Interpolated Coefficient Mixed Finite Elements for Semilinear Time Fractional Diffusion Equations
Round 1
Reviewer 1 Report
1. Follow the journal style.
2. Extend the introductory section.
3. I see too much abbreviations, it would be better to add a list of abbreviations.
4. Explain why the inequalities in Page 2 are important in the sequel work.
5. Cite a Ref for 2.7, Gabreial Lord textbook is welcome.
6. Support the presentation with 2D figures.
7. Reduce the number of Refs.
8. Proofread the text.
Minor editing of English language required.
Author Response
Please see the attached file.
Author Response File: 
Author Response.pdf
Reviewer 2 Report
· The bibliographic references cover the topic of the article but it is necessary to add some articles from the journal .
· The paper is well written from a mathematical point of view .
I asked the authors to specify a practical application of the presented method
Author Response
Please see the attached file.
Author Response File: Author Response.pdf
Reviewer 3 Report
1) Page 2, line 9. 'regularity requirements of the solution'.
I guess, I do not understand this sentence properly. Is it better to say 'regularity of the parameters' or 'regularity of the equation'? Or you mean that only regularity of the solution is important, no matter what are the coefficients?

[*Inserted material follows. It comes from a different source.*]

formula & symmetry & case & theory & interatomic distance d_B–O from the defect B, averaged over 3 adjacent O atoms [angstrom] & d(F–Si) at the defect [angstrom] \\
\hline
α-quartz SiO$_2$ & P3$_2$21 & F–B complex ($\mathrm{F_{O}}$–$\mathrm{B_{Si}}$), C1-symmetric defect with net charge 0 & RPBE at r2SCAN's lattice & 1.381 & 1.598 \\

2) Page 2, line -13. This question is related to we previous one. Do we require anything about f and u_0? I reckon, they must be at least functions of the correpsponding Sobolev spaces.
3) MAJOR REMARK I do not understand Condition (1.4). If we take k=0, we obtain that u_0=0. Of course, I understand that this situation can be obtained from the initial equation by a transformation of variables.
4) The line next to Eq. (1.1). I think, it is necessary to clarify what is mesh parameters.
5) Page 2, line -5. Evidently, \alpha in the sum is not the same \alpha as above. I request authors to use another letter.
6) Page 2, line-3. What is C?
7) Page 3, line 6. The function v is of a Sobolev space, so its divergence is a distribution. Do we assume that this distribution is in fact a function of L^2?
8) Next line. Probably, there is a misprint in the integral. Do we integrate over the Lebesgue measure?
9) Equations (2.1) - (2.3). We find a pair of p and u. Does it mean that we find u and define p as above? What about the uniqueness of the solution? Or we take any solution of the problem? Similar questions are applicable to Eq. (2.4)-(2.6), (2.9)-(2.9) etc.
10) Page 5, last line of Section 2. '... the integration ... is reduced greately...'.
This is true but needs to be clarified.
11) Lemma 3.1. Please clarify what is L1 scheme.
12) Lemma 3.2 'satisfies' --> 'satisfy'.
13) Eq. (3.11) The projection operator P_h has already been defined above. Is this the same operator?
Author Response
Please see the attached file.
Author Response File: Author Response.pdf
Round 2
Reviewer 3 Report
I am satisfied with the corrections made.